This website is currently dormant!

The Levers, Dials, And Switches For Your Participation In The API Economy

I am playing with different ways of explaining the 100K view of how companies, and ultimately governments will participate in the API economy. As with APIs themselves, visualizing something like how an API platform can position itself in the emerging API economy, is very difficult to do—something that takes refinement, something I do by blogging, so here we go...

Much like developers are looking into the details of each API call, using API integration tools like RunScope and APITools, to better understand how their applications are consuming APIs, API providers need to understand all the moving parts involved with successfully executing an API strategy. To help me articulate to API providers, I try to break things down into small digestible modules that will help me demonstrate  how they all work in concert to orchestrate the delivery of digital resources inside and outside the firewall. 

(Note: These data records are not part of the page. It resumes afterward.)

triclinic NiFe2Ca3(PO4)6 (P1, No. 1) was studied in ML-r²SCAN+U, where its elastic constant (C66) equals 33.4 GPa.
Within ML-r²SCAN, tetragonal Ti2Ni2GaSb (I-42d, No. 122) is found to have an elastic constant (C66) of 84.4 GPa.
Within ML-r²SCAN, monoclinic Ba5Au2 (C2/c, No. 15) is found to have an elastic constant (C66) of 6.3 GPa.
orthorhombic Y2FeCu3 (Pmm2, No. 25) was studied in ML-r²SCAN, where its elastic constant (C66) equals 27.7 GPa.
Within ML-r²SCAN, GaCoPdSn2 (P4/nmm) is found to have an elastic constant (C66) of 44.5 GPa.
tetragonal Nb5GaP2 (I4/mcm, No. 140) was studied in ML-r²SCAN, where its elastic constant (C66) equals 120.2 GPa.
tetragonal Sn2N (P4/nmm, No. 129) was studied in ML-r²SCAN+rVV10, where its elastic constant (C66) equals 81.2 GPa.
Within ML-r²SCAN+rVV10 and r²SCAN, orthorhombic Sr2MgSbAs (Cmc21, No. 36) is found to have an elastic constant (C66) of 32.7 GPa.
Within ML-r²SCAN, tetragonal KLiPrNbO5 (P4212, No. 90) is found to have an elastic constant (C66) of 39.3 GPa.
Within ML-r²SCAN, orthorhombic ZrZnPt2In4 (Amm2, No. 38) is found to have an elastic constant (C66) of 60.9 GPa.
Within ML-r²SCAN+rVV10, monoclinic TiGeSe4 (C2/m, No. 12) is found to have an elastic constant (C66) of 15.5 GPa.
triclinic C14H10Br4O6Zn (P-1, No. 2) was studied in ML-r²SCAN+rVV10, where its elastic constant (C66) equals 9.2 GPa.
monoclinic La4MgPt2 (P2/m, No. 10) was studied in ML-r²SCAN, where its elastic constant (C66) equals 18.9 GPa.
Within ML-r²SCAN, YIr3P2 (Imma) is found to have an elastic constant (C66) of 105.6 GPa.
Within ML-r²SCAN, Nb2RhAu (Amm2) is found to have an elastic constant (C66) of 94.8 GPa.
Mg2In3Ga3 (Pmmm) was studied in ML-r²SCAN, where its elastic constant (C66) equals 13.9 GPa.
orthorhombic CaCu2Al10 (Fmmm, No. 69) was studied in ML-r²SCAN, where its elastic constant (C66) equals 44.0 GPa.
orthorhombic Sr5La9InIr (Cmcm, No. 63) was studied in ML-r²SCAN, where its elastic constant (C66) equals 12.1 GPa.
BaCd5ZnP2 (P4/mmm) was studied in ML-r²SCAN, where its elastic constant (C66) equals 23.1 GPa.
Within ML-r²SCAN, monoclinic NdCo11Ge7 (C2/m, No. 12) is found to have an elastic constant (C66) of 87.2 GPa.
orthorhombic YIrAl2 (Cmcm, No. 63) was studied in ML-r²SCAN, where its elastic constant (C66) equals 38.2 GPa.
triclinic Ra3LaMn2Nb2O12 (P1, No. 1) was studied in ML-r²SCAN+U, where its elastic constant (C66) equals 75.7 GPa.
Within ML-r²SCAN, tetragonal MgCoN (P42/mmc, No. 131) is found to have an elastic constant (C66) of 46.3 GPa.
Within ML-r²SCAN, NaPtGaO4 (Imma) is found to have an elastic constant (C66) of 38.7 GPa.
Ca2PdAs (Amm2) was studied in ML-r²SCAN, where its elastic constant (C66) equals 30.4 GPa.
monoclinic Be8BPO6N4 (P21, No. 4) was studied in ML-r²SCAN, where its elastic constant (C66) equals 177.5 GPa.
LaPdSnGa (Cmcm) was studied in ML-r²SCAN+rVV10, where its elastic constant (C66) equals 33.9 GPa.
Within ML-r²SCAN+rVV10, KSiAsS5 (Pbam) is found to have an elastic constant (C66) of 4.1 GPa.
Within ML-r²SCAN, Hf2YSiSe2 (P-4m2) is found to have an elastic constant (C66) of 86.6 GPa.
Within ML-r²SCAN, monoclinic Zr3Sc21Ti2 (C2, No. 5) is found to have an elastic constant (C66) of 36.0 GPa.
Within ML-r²SCAN, monoclinic Ba2Ta2O7 (C2/m, No. 12) is found to have an elastic constant (C66) of 16.3 GPa.
Within ML-r²SCAN+rVV10, orthorhombic CsHSe4O4F2 (Pbcm, No. 57) is found to have an elastic constant (C66) of 7.8 GPa.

On-Boarding - How you get consumers up and running with an API

  • Discovery - How are APIs found by potential consumers
  • Public / Private - Are resources publicly or privately available
  • Self-Service - How much can developers do on their own when on boarding
  • Approval - Do API consumers require approval, verification or certification before on boarding
  • Best Practices - In plain english, what is expected of consumers when they use an API

Service Composition - How are API resources organized and made accessible to all groups of consumers

  • Access Tiers - What types of access tiers are available, i.e.. public, partner, internal, paid
  • Read / Write - Separation of read and write access to API resources, defined by service composition
  • Rate Limits - How much of an API resource can be consumed by apps, and ho ow much is free or paid
  • Pricing - How much do API resources cost, and are they all uniformly priced or are there variances

Partner - Verified and certified levels of relationships with API consumers

  • Access - Levels of access to API resources as defined by partnership
  • Distribution - Access to new distribution channels defined by partnerships
  • App - Certification of applications built on top of API resources
  • Consumers - Certification of individual API consumers
  • Businesses - Verification of business behind API consumers

Legal - The legal definitions and protections for API consumers and providers

  • TOS - Terms of service for consumers of an API resource
  • SLA - Service level agreement defining expected level of operations by an API
  • Privacy - Legal protection for the privacy of API consumers and end users
  • Licensing - Licensing of all code, data, and API interfaces
  • Branding - Definitions and guidelines for corporate and product branding

Communication - External and internal communication with API consumers and stakeholders

  • Blog - A weblog of API operations, providing transparency within the API community
  • Social - An active social presence on public or corporate social networks about API operations

Support - What type of, and how much support is offered to API consumers

  • Direct - What types of direct support options are available like in-person, chat, phone, email, etc.
  • Indirect - What type of in-direct support options are available like forum, FAQ, knowledgeable, etc.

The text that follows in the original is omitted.